◆ **Exercise tasks**:
A. Answer these from the text on reorganizing Oracle tables and indexes:
(i) Which book is said to show creative techniques for finding "hidden" significant metrics?
(ii) On what date was the CUSTOMER table reorganized?
(iii) What kind of database does the Oracle 10g AWR provide?
B. In one to three sentences, explain why index fast full scans run faster once the "density" of the index entries becomes greater, according to the text on reorganizing Oracle tables and indexes.

◆ **Supplied text**:

For example, the subjects preference to take showers vs. baths is an extremely reliable measure of self-esteem. Do we know why? No. Do we care? Not really. All that is proven is that this correlation is a statistically reliable predictor of feelings of self-worth. We see the exact same scientific principle applied to Oracle data mining (ODM) tools. For example, we might find-out that people with red hair buy a disproportionate amount of skin care products. Knowing "why" is not important. What's important is knowing that the data supports the assertion. Also useful is the book "Unobtrusive Measures", which shows creative techniques for finding "hidden" significant metrics.

In sum, rules don't have to be proven true to be statistically reliable, and exceptions do not make the rule invalid. For example, if two out of every 1,000 read-haired people don't buy skin care products, we still have a model with a 99% predictive quality.

Some possible Rules for your AI engine:

To get you started, here is a list of possible conditions that may contribute to table/index fragmentation. Remember, you don't need to pre-justify your rule set. The only thing that counts is that your rules make accurate predictions.

Index fast full scans will run faster after index reorganization whenever the “density” of the index entries becomes greater. In other words, it takes less time to read 100,000 entries from a 100 block index than reading the entries from a 500 block index.
Multi-block Index range scans will run faster when the data blocks are arranged in index-key order and when the data blocks have a high number of row entries (as evidenced by clustering_factor in dba_indexes).
Large-table full-table scans will run faster after reorganization when the table has excessive chained or relocated rows, or low block density after massive DML (updates and deletes).

Proving the Benefit:

· Full-table scans

- The predictive model will have a rate, expressed as a function of the number of rows and the amount of I/O (both logical and physical) that are required to access the rows via a “db file scattered read” (Usually an index fast-full scan, a full-table scan, etc.).

CONSISTENT GETS PHYSICAL READS

DATE TABLE BLOCKS PER 1,000 ROWS PER 1,000 ROWS

6/20/05 CUSTOMER 100,000 56 72

-- TABLE REORGED ON 6/20/05 *********************************** --

6/30/05 CUSTOMER 99,000 20 11

7/30/05 CUSTOMER 99,000 35 32

8/30/05 CUSTOMER 99,000 49 55

The report output should show the forecasted reduction in I/O after the table was reorganized.

· Multi-block Index range scans

- The predictive model should be able to see the size of each index range scan (the number of rows returned), the number of blocks that were required to fetch the rows, and the number of logical and physical I/O.

· Index Rebuild

- The predictive model should capture the “speed” of index fast-full scans, multi-block index range scans, and show the degradation over time.

Sparsity of the index blocks (using dba_hist_sqlstat and dba_hist_sql_plan)
Rate of time (expressed in blocks/index row values) required to perform an index fast-full scan

Finding the Data:

The Oracle 10g AWR (and STATSPACK in previous releases) provides a time-series database. This time-series performance details can be used to create accurate predictions of the real benefit of reorganizing tables and indexes. Specifically, the AWR can measure, between any two snapshot values:

1 - The change in the speed of SQL execution steps over-time.

◆ **Records**:
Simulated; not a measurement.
{"formula": "Ag2Pb3Bi7Cu3S16", "space_group": "P2_1/m", "property": "orbital make-up of the electronic states", "method": {"name": "r²SCAN, with Löwdin's projections of the states", "program": "our DFT code", "known_error": "In our tests on 61 crystals, our DFT code and VASP agreed within 0.05 eV on a centre and 1 point on a share nine times in ten, but another choice of orbitals often changes a share by 10 to 60% of itself, and typically moves a centre by 0.1 eV, or by 0.3 for an early metal's d and 0.7 for a metal's p."}, "notes": ["Our DFT code projects the states on free atoms' orbitals, made orthogonal by Löwdin's method, and our own script averages over energy, so counts and shares are approximate.", "A shell's centre is the mean energy of the middle 80% of its filled states, over all its element's atoms, and its marks are the means around their 10% and 90% points. Its count includes its share of the bonds, so a formally empty shell has one too.", "Energies are from the valence-band top, and states are counted down to −12 eV, or −17 for Pb 6s, Pb 6p, Bi 6s, Bi 6p and S 3p. A shell may have gaps between its marks, so its centre is a mean and needn't be a level. Weight in a distant band can pull a mark far out, and the centre too.", "The shares of the highest filled and the lowest empty state are means over any states that are degenerate with them. Those within 0.3 eV can differ, since a flatter band nearby can outweigh that state.", "The rest of the states lies in shells that aren't named, such as most elements' outer s, or in no orbital, as between the atoms. Most metals' empty p shells aren't projected on, so their neighbours' counts and shares take in part of that weight.", "These states are calculated without spin–orbit coupling, which would split Bi 6p and Pb 6p, and could mix or swap the make-up of the band edges.", "The remaining notes are on the crystal's structure and ground state.", "The ground state's band edges weren't searched for again with spin–orbit coupling, so its gap with that may be too wide. The ground state's two gaps alone don't show whether spin–orbit coupling has inverted the bands.", "r²SCAN puts Cu's and Ag's filled d levels too high, so such a compound's gap is typically 0.6 to 1.1 eV too narrow, and can close.", "With spin–orbit coupling a gap in r²SCAN is usually too narrow, unless the bands are inverted, so it needn't be nearer the real one than the gap without."], "structure": {"cell": {"a": 12.723, "b": 4.032, "c": 29.199, "beta": 101.88}, "sites": [["Ag", "2e", 0.062, 0.25, 0.4492], ["Ag", "2e", 0.8898, 0.25, 0.9506], ["Pb", "2e", 0.3639, 0.25, 0.1735], ["Pb", "2e", 0.6871, 0.25, 0.1592], ["Pb", "2e", 0.8229, 0.25, 0.6604], ["Bi", "2e", 0.0171, 0.25, 0.146], ["Bi", "2e", 0.1368, 0.25, 0.6434], ["Bi", "2e", 0.2186, 0.25, 0.9542], ["Bi", "2e", 0.4013, 0.25, 0.4431], ["Bi", "2e", 0.5156, 0.25, 0.6931], ["Bi", "2e", 0.5533, 0.25, 0.9442], ["Bi", "2e", 0.7384, 0.25, 0.4557], ["Cu", "2e", 0.0334, 0.25, 0.7571], ["Cu", "2e", 0.2268, 0.25, 0.2517], ["Cu", "2e", 0.7203, 0.25, 0.2618], ["S", "2e", 0.0245, 0.25, 0.3637], ["S", "2e", 0.0463, 0.25, 0.2382], ["S", "2e", 0.1115, 0.25, 0.5354], ["S", "2e", 0.1602, 0.25, 0.8588], ["S", "2e", 0.1952, 0.25, 0.7362], ["S", "2e", 0.3039, 0.25, 0.0568], ["S", "2e", 0.3564, 0.25, 0.3475], ["S", "2e", 0.4295, 0.25, 0.5468], ["S", "2e", 0.4932, 0.25, 0.8529], ["S", "2e", 0.5395, 0.25, 0.2531], ["S", "2e", 0.6202, 0.25, 0.0569], ["S", "2e", 0.6956, 0.25, 0.754], ["S", "2e", 0.7124, 0.25, 0.3627], ["S", "2e", 0.7494, 0.25, 0.5614], ["S", "2e", 0.8483, 0.25, 0.8652], ["S", "2e", 0.9218, 0.25, 0.0367]], "relaxed_in": "r²SCAN", "starting_structure": "a measured one from the Crystallography Open Database"}, "values": {"filled_shells": {"Ag 4d": {"electrons_per_atom": 9.8, "centre_eV": -3.86, "lower_mark_eV": -5.1, "upper_mark_eV": -2.4}, "Pb 6s": {"electrons_per_atom": 1.9, "centre_eV": -7.99, "lower_mark_eV": -10.3, "upper_mark_eV": -2.6}, "Pb 6p": {"electrons_per_atom": 1.5, "centre_eV": null, "lower_mark_eV": null, "upper_mark_eV": -2.1}, "Bi 6s": {"electrons_per_atom": 2.0, "centre_eV": -10.99, "lower_mark_eV": -14.6, "upper_mark_eV": -4.1}, "Bi 6p": {"electrons_per_atom": 2.2, "centre_eV": null, "lower_mark_eV": null, "upper_mark_eV": -2.3}, "Cu 3d": {"electrons_per_atom": 9.7, "centre_eV": -2.14, "lower_mark_eV": -4.0, "upper_mark_eV": -1.1}, "S 3p": {"electrons_per_atom": 4.7, "centre_eV": -3.45, "lower_mark_eV": -6.0, "upper_mark_eV": -1.4}}, "shares_within_0.3_eV_of_the_valence_band_top_percent": {"Cu 3d": 49, "S 3p": 38, "Bi 6p": 5, "Pb 6p": 2, "the rest": 6}, "shares_within_0.3_eV_of_the_conduction_band_bottom_percent": {"Bi 6p": 47, "S 3p": 15, "Pb 6p": 14, "Cu 3d": 3, "Bi 6s": 1, "Ag 4d": 1, "the rest": 19}, "shares_of_the_highest_filled_state_percent": {"Cu 3d": 42, "S 3p": 38, "Bi 6p": 10, "Pb 6p": 3, "the rest": 6}, "shares_of_the_lowest_empty_state_percent": {"Bi 6p": 51, "Pb 6p": 12, "S 3p": 12, "Cu 3d": 2, "Bi 6s": 1, "the rest": 20}}, "ground_state": {"method": "r²SCAN", "program": "our DFT code", "energy_above_hull_meV_per_atom": 0, "magnetic_order": "none"}, "notes_on_the_results": {"notes": ["Part of Pb 6p lies far down, among the s bands, which pull its lower mark down to −13.5 eV, and can pull its centre too, which comes out at −4.93 eV, so neither is given as a value.", "Part of Bi 6p lies far down, among the s bands, which pull its lower mark down to −12.8 eV, and can pull its centre too, which comes out at −5.14 eV, so neither is given as a value."]}, "run_times": {"this_property": ["Our DFT code, r²SCAN single point with density of states (62 atoms, 63 k-points, 210-point k-mesh for the density of states): 15 min on 16 vCPUs (Intel Xeon)."]}}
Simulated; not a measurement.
{"formula": "Sr5Cr5O14", "space_group": "R-3m", "property": "orbital make-up of the electronic states", "method": {"name": "r²SCAN+U (U = 1 eV on Cr), with Löwdin's projections of the states", "program": "our DFT code", "known_error": "In our tests on eleven compounds of Cr to Ni, VASP's U, which acts on other orbitals than our DFT code's, gave the d states 1 to 9 points more of the valence edge, in one made the lowest empty state another band's, and moved the d states' centre up by up to 0.4 eV and the anion's p down by up to 0.6 in the five where those were compared, while another choice of orbitals often changes a share by 10 to 60% of itself."}, "notes": ["Our DFT code projects the states on free atoms' orbitals, made orthogonal by Löwdin's method, and our own script averages over energy, so counts and shares are approximate.", "A shell's centre is the mean energy of the middle 80% of its filled states, over all its element's atoms, and its marks are the means around their 10% and 90% points. Its count includes its share of the bonds, so a formally empty shell has one too.", "What a shell has below the lowest energy that is counted, as in the 2s bands of N, O and F, is left out, so its count can be short.", "Energies are from the Fermi level, and states are counted down to −12 eV. A shell may have gaps between its marks, so its centre is a mean and needn't be a level. Weight in a distant band can pull a mark far out, and the centre too.", "The U lowers the filled states of the shell that it acts on and raises the empty ones, so these figures depend on its size.", "Densities of states are of both spins, and are converged to about 5%, except beside narrow peaks and in dips. Those at the Fermi level are averaged over about 0.1 eV, so beside a steep edge they take in its tail.", "The rest of the states lies in shells that aren't named, such as most elements' outer s, or in no orbital, as between the atoms. Most metals' empty p shells aren't projected on, so their neighbours' counts and shares take in part of that weight.", "The empty d shell of Sr is projected on for the shares, and not for the counts.", "The d shell of Sr is wide enough to take in part of the neighbours' states, so its weight at the Fermi level can be too high.", "The remaining notes are on the crystal's structure and ground state.", "r²SCAN+U can choose the wrong magnetic order, or give one to a crystal that really has none."], "caution": "The crystal's structure or ground state is in some doubt; see the notes after the results.", "values": {"filled_shells": {"Cr 3d": {"electrons_per_atom": 4.1, "centre_eV": -3.31, "lower_mark_eV": -5.7, "upper_mark_eV": -0.3}, "O 2p": {"electrons_per_atom": 5.1, "centre_eV": -3.65, "lower_mark_eV": -5.6, "upper_mark_eV": -1.3}}, "states_at_the_fermi_level_per_eV_per_atom": 0.39, "mean_states_per_eV_per_atom_in_ranges_from_the_fermi_level": {"−1.5 to 0 eV": 0.41, "−0.3 to 0 eV": 0.61, "0 to 0.3 eV": 0.13, "0 to 1.5 eV": 0.026}, "shares_at_the_fermi_level_percent": {"Cr 3d": 49, "O 2p": 46, "Sr 4d": 2, "the rest": 3}, "states_at_the_fermi_level_per_eV_per_atom_of_its_element": {"Sr 4d": 0.043, "Cr 3d": 0.91, "O 2p": 0.31}}, "structure": {"cell": {"a": 5.503, "c": 34.543}, "sites": [["Sr", "3a", 0, 0, 0], ["Sr", "6c", 0, 0, 0.1929], ["Sr", "6c", 0, 0, 0.4098], ["Cr", "3b", 0, 0, 0.5], ["Cr", "6c", 0, 0, 0.1015], ["Cr", "6c", 0, 0, 0.2901], ["O", "6c", 0, 0, 0.3389], ["O", "18h", 0.1643, 0.8357, 0.9369], ["O", "18h", 0.1663, 0.8337, 0.133]], "relaxed_in": "r²SCAN+U (U = 1 eV on Cr)", "starting_structure": "a calculated one from the Materials Cloud three-dimensional crystals database, as copied in the data set Massive Atomic Diversity"}, "ground_state": {"method": "r²SCAN+U", "program": "our DFT code", "energy_above_hull_meV_per_atom": 19, "magnetic_order": "ferrimagnetic", "kind_of_order_is_decided_in_this_method": false}, "notes_on_the_results": {"notes": ["Within 1.5 eV of the Fermi level the density of states, per eV and atom and averaged over about 0.1 eV, is highest (0.80) at −0.25 eV. It stays above half of that from −0.62 to −0.03 eV. Within 1.5 eV of the Fermi level it is lowest (0.000) at +1.00 eV.", "The remaining notes are on the crystal's structure and ground state.", "The electrons with a U may settle in several states, and this is the lowest that a search found in this cell.", "The ground state's Fermi level lies about 0.1 eV below a gap of about 1.8 eV, with 1 hole between them for every 24 atoms. A functional without exact exchange, or a high symmetry, can spread out a carrier that the real crystal traps.", "The crystal comes out as a metal with its U, which suits insulators: a U favours moments, and an order of charges or orbitals that would open a gap can be missed."]}, "run_times": {"this_property": ["Our DFT code, r²SCAN+U single point with density of states, 2 runs (24 atoms, 8×8×8 k-mesh, 14×14×14 k-mesh for the density of states, spin-polarised): 6.0 to 7.5 min each on 16 vCPUs (AMD EPYC).", "Of these, the runs added for the analysis of the shells (methods run: r²SCAN+U) used 96 vCPU-minutes.", "Of these, the runs added for the analysis of the Fermi level (methods run: r²SCAN+U) used 2.0 vCPU-hours.", "A calculation may also rest on runs that weren't added for it."]}}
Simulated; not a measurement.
{"formula": "BiCu3O2(SeO3)2Cl", "space_group": "Pmmn", "property": "relaxed structure and ground state", "method": {"name": "r²SCAN+D3", "program": "dft", "in_general": "The crystal is relaxed with density functional theory in a plane-wave PAW code, using r²SCAN+D3, with spin. That is r²SCAN, a meta-GGA functional, with the D3(BJ) correction for dispersion forces. DFT starts from a learned potential's guess (PET-MAD or PET-OMat) where that lies near the starting structure, and from the starting structure too where the guess goes far. A few collinear magnetic orders are tried wherever a moment survives, and the relaxation keeps the starting symmetry unless such an order lowers it. All this is at 0 K, for perfectly ordered crystals, without zero-point energy, spin–orbit coupling or a Hubbard U. D3 adds an attraction between pairs of atoms, whose strength goes by their elements and their numbers of neighbours. It is used with Becke–Johnson damping and without its three-body term. D4 has one, but its pair terms differ too, since they depend on charges and have other fitted numbers. In the binding between layers, chains or molecules, that difference outweighed the triples in about half of 38 crystals that we compared. For some elements the pairs' strength can change abruptly with the number of neighbours, which put steps of up to 75 meV per atom in the energies of their measured crystals as we scaled the cells. Such steps turned up with Cr, Mn, Fe, Co, Ni, Ge, Mo, Tc, Ru, Pd, In, Sn, W, Re, Tl and Pb, though seldom with some of them.", "caveats": ["r²SCAN binds monovalent Cu in oxides too weakly against divalent Cu and the metal, by about 0.1 eV for each Cu atom in our test against measurement. So it makes Cu₂O unstable against CuO and Cu, though the real one is stable.", "Spin–orbit coupling, which is left out, may narrow or close this gap. In our tests on 266 insulators with bismuth, pooled over methods from PBE and r²SCAN to hybrids and G₀W₀, it took 0.45 eV off the gap in the median, and up to 1.7."]}, "notes": ["r²SCAN binds monovalent Cu in oxides too weakly against divalent Cu and the metal, by about 0.1 eV for each Cu atom in our test against measurement. So it makes Cu₂O unstable against CuO and Cu, though the real one is stable."], "structure": {"origin_choice": 2, "cell": {"a": 6.301, "b": 9.626, "c": 7.2}, "sites": [["Bi", "2a", 0.25, 0.25, 0.2473], ["Cu", "2a", 0.25, 0.25, 0.7929], ["Cu", "4c", 0, 0, 0], ["Se", "4e", 0.25, 0.5565, 0.6062], ["Cl", "2b", 0.25, 0.75, 0.145], ["O", "4e", 0.25, 0.1134, 0.9903], ["O", "4e", 0.25, 0.1182, 0.587], ["O", "8g", 0.0394, 0.5825, 0.7526]], "relaxed_in": "r²SCAN+D3", "starting_structure": "a measured one from the Crystallography Open Database", "before_relaxation": {"space_group": "Pmmn", "origin_choice": 2, "cell": {"a": 6.354, "b": 9.63, "c": 7.22}, "sites": [["Bi", "2a", 0.25, 0.25, 0.2416], ["Cu", "2a", 0.25, 0.25, 0.7922], ["Cu", "4c", 0, 0, 0], ["Se", "4e", 0.25, 0.557, 0.6096], ["Cl", "2b", 0.25, 0.75, 0.1488], ["O", "4e", 0.25, 0.1113, 0.9941], ["O", "4e", 0.25, 0.1173, 0.5872], ["O", "8g", 0.0409, 0.5836, 0.7552]]}}, "values": {"volume_Å3_per_atom": 14.56, "density_g_per_cm3": 5.48, "formation_energy_eV_per_atom": -0.94, "band_gap_eV": 1.06, "least_direct_gap_eV": 1.24, "magnetic_order": "ferromagnetic", "net_spin_moment_μB_per_formula_unit": 3.0, "largest_atomic_spin_moment_μB": 0.68}, "measured": ["Measured at an unlisted temperature: a = 6.354 Å, b = 9.630 Å and c = 7.220 Å (Pring et al., American Mineralogist 75, 1421, 1990; COD 9001309). The relaxed volume is 1.1% smaller. In the measured cell, the relaxed fractional coordinates put every atom within 0.05 Å of its measured place."], "notes_on_the_results": {"notes": ["Relaxed BiCu₃O₂(SeO₃)₂Cl: space group Pmmn, 30 atoms in the primitive cell, 14.56 Å³ per atom, 5.48 g/cm³", "Neighbours: Bi has 8 O (2 at 2.27, 4 at 2.43 and 2 at 2.76 Å). Cu1 and Cu2 have 4 O at 1.92 to 1.97 Å and 2 Cl at 3.06 to 3.18 Å. Se has 3 O (1 at 1.69 and 2 at 1.71 Å) [SeO₃ trigonal pyramid]. Cl has 6 Cu (4 at 3.06 and 2 at 3.18 Å). O1 has 3 Cu (2 at 1.92 and 1 at 1.94 Å) and 1 Bi at 2.27 Å. O2 has 1 Se at 1.69 Å, 1 Cu at 1.95 Å (Se–O–Cu 126°) and 1 Bi at 2.76 Å. O3 has 1 Se at 1.71 Å, 1 Cu at 1.97 Å (Se–O–Cu 127°) and 1 Bi at 2.43 Å. The shortest Cu–Cu distance is 3.15 Å, Cu–Se 3.24 Å and Bi–Cu 3.27 Å.", "The strongest bonds, judged by their lengths, form layers, and the shortest contact between those is Bi–O at 2.76 Å.", "Formation energy: −0.940 eV per atom, from rhombohedral Bi (space group R-3m), fcc Cu (space group Fm-3m), trigonal Se (space group P3_121), Cl₂ molecules and O₂ molecules.", "Magnetism: undecided, since the lowest states are too close to rank with confidence. One has opposed spins and no net moment, and the results here are for another, which is ferromagnetic, with a net moment of 3.00 μB per formula unit (μ₀M = 0.160 T). The moments within atomic spheres, whose radii are about 0.4 of each atom's shortest bond and so grow with it, are Cu1 0.67, Cu2 0.68, O1 0.24, O2 0.05, O3 0.06 μB.", "No state is clearly lower than this one, of those found from 19 collinear starts. On the structure relaxed from parallel spins, rougher runs with fewer k-points give the states these energies in meV per Cu, by the share of pairs that are opposed: none of Cu2–Cu2 at 3.15 Å, none of Cu1–Cu2 at 3.24 Å, all at 6.39 Å and none of Cu1–Cu1 at 6.48 Å, −0.1; parallel, 0; none of Cu2–Cu2 at 3.15 Å, half of Cu1–Cu2 at 3.24 Å, half at 6.39 Å and none of Cu1–Cu1 at 6.48 Å, +3.0; all of Cu2–Cu2 at 3.15 Å, half of Cu1–Cu2 at 3.24 Å, half at 6.39 Å and none of Cu1–Cu1 at 6.48 Å, +12.1. With the full k-points, and relaxed only where that promised a gain, the best other state lies 0.1 meV per Cu lower. That is within these runs' error, and here parallel spins are shown. The gap depends on the order: in r²SCAN+D3 and on the same k-points, the other state, with opposed spins and no net moment, has a gap that is 0.07 eV wider. The list leaves out further states, from +3.1 up.", "Band gap (r²SCAN+D3): 1.06 eV, from the top of the valence bands at Γ in the majority spin to the bottom of the conduction bands at the zone-boundary point k = (0, 0, 0.5) in the other. The least direct gap within one spin is 1.24 eV, at Γ. Spin–orbit coupling, which is left out, may narrow or close this gap. In our tests on 266 insulators with bismuth, pooled over methods from PBE and r²SCAN to hybrids and G₀W₀, it took 0.45 eV off the gap in the median, and up to 1.7. Here k is in the reciprocal axes of the conventional cell."]}, "run_times": {"this_calculation": ["The learned potential PET-MAD, first guess at the structure, which DFT may not use (30 atoms): 13 s on 4 vCPUs (AMD EPYC).", "r²SCAN+D3 single point, 12 runs (30 atoms): from 15 s (18 k-points, light settings) to 68 s (24 k-points, spin-polarised) on 4 vCPUs, summing to 7.3 min.", "r²SCAN+D3 single point, 9 runs (spin-polarised, light settings): from 7 s (30 atoms, 18 k-points) to 49 s (60 atoms, 8 k-points) on 16 vCPUs, summing to 3.3 min.", "r²SCAN+D3 relaxation, 5 runs (spin-polarised): from 24 s (30 atoms, 90 k-points, 2 steps) to 5.2 min (60 atoms, 48 k-points, 2 steps) on 16 vCPUs, summing to 8.0 min.", "r²SCAN+D3 single point with band energies, 2 runs (30 atoms, 96 k-points, spin-polarised): 32 s (bands at 57 k-points) and 34 s (bands at 8 k-points) on 16 vCPUs (AMD EPYC).", "s-dftd3, D3 dispersion energies at several volumes (30 atoms): 1 s on 4 vCPUs (AMD EPYC).", "Together these used 3.8 vCPU-hours."]}}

◆ **Responses for each task**:
A.
(i) "Unobtrusive Measures"
(ii) 6/20/05
(iii) A time-series database

B. With denser entries, the same number of entries can be read from fewer blocks, which takes less time. For instance, reading 100,000 entries from a 100 block index is quicker than reading them from a 500 block index.